◆ **Prompt**: The listing below holds a line with "Crystal record: V2WCN2 (P3m1)" and a line with "PBEsol | 14×14×4 | 36 s on 1 CPU". Reproduce those two lines exactly, plus everything between them.

Data provided section start

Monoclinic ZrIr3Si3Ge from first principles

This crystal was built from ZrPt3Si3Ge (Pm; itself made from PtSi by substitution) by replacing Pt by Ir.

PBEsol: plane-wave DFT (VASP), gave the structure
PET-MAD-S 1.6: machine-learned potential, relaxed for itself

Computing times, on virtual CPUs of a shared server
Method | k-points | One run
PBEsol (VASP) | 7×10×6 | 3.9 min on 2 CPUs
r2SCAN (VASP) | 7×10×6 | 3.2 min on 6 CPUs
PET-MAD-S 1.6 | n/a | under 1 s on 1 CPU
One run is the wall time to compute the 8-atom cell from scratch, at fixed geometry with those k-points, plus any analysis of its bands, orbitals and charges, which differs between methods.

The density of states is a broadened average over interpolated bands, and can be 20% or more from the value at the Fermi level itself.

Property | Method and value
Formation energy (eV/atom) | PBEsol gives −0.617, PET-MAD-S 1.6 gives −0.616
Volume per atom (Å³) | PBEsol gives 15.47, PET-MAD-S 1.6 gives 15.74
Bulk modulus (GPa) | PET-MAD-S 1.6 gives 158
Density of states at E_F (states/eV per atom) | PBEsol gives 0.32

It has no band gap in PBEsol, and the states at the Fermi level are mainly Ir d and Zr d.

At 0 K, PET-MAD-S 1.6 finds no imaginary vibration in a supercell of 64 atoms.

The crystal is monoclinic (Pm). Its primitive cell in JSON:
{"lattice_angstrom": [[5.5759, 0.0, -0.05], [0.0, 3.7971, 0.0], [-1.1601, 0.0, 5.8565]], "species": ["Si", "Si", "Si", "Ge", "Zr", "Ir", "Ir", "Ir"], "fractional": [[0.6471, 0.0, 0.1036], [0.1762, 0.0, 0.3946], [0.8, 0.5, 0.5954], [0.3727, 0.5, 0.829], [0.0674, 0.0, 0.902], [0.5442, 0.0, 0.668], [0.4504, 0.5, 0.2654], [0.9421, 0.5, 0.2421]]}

Data provided section end
Data provided section start

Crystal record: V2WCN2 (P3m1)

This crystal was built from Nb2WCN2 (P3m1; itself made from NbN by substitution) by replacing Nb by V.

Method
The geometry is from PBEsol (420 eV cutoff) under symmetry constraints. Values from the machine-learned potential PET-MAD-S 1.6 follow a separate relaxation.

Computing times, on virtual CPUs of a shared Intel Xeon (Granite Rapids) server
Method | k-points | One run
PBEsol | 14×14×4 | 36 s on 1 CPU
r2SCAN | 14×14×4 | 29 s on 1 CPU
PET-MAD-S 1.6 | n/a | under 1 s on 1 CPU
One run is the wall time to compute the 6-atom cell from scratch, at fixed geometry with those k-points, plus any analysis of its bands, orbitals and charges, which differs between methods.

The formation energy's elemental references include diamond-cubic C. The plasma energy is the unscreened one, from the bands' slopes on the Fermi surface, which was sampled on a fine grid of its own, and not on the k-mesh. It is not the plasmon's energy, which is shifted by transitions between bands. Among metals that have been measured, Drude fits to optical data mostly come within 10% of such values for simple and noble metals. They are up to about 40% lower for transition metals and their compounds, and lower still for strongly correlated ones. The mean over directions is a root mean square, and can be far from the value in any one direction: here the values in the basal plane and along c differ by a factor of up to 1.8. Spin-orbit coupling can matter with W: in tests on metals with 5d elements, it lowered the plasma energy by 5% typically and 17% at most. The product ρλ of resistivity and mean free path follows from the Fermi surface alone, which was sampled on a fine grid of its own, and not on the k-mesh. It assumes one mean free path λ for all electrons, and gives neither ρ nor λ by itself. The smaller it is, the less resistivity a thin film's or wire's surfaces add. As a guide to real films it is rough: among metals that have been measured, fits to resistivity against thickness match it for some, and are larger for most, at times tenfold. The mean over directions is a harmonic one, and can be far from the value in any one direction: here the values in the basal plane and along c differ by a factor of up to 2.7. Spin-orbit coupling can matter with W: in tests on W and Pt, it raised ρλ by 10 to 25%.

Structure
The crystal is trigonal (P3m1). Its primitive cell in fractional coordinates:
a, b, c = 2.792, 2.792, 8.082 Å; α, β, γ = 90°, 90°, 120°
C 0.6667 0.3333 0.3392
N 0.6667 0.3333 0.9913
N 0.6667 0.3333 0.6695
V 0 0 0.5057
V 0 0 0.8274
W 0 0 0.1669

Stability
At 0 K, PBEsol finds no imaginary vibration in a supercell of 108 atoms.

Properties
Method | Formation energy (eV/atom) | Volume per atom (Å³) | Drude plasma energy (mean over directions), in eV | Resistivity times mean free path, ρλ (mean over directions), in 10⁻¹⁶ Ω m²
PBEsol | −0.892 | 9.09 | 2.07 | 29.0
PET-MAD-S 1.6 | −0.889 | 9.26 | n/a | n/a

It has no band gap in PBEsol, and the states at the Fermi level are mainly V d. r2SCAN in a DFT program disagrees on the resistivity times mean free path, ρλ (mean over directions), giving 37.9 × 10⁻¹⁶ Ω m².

Data provided section end

◆ **Response**:
Crystal record: V2WCN2 (P3m1)

This crystal was built from Nb2WCN2 (P3m1; itself made from NbN by substitution) by replacing Nb by V.

Method
The geometry is from PBEsol (420 eV cutoff) under symmetry constraints. Values from the machine-learned potential PET-MAD-S 1.6 follow a separate relaxation.

Computing times, on virtual CPUs of a shared Intel Xeon (Granite Rapids) server
Method | k-points | One run
PBEsol | 14×14×4 | 36 s on 1 CPU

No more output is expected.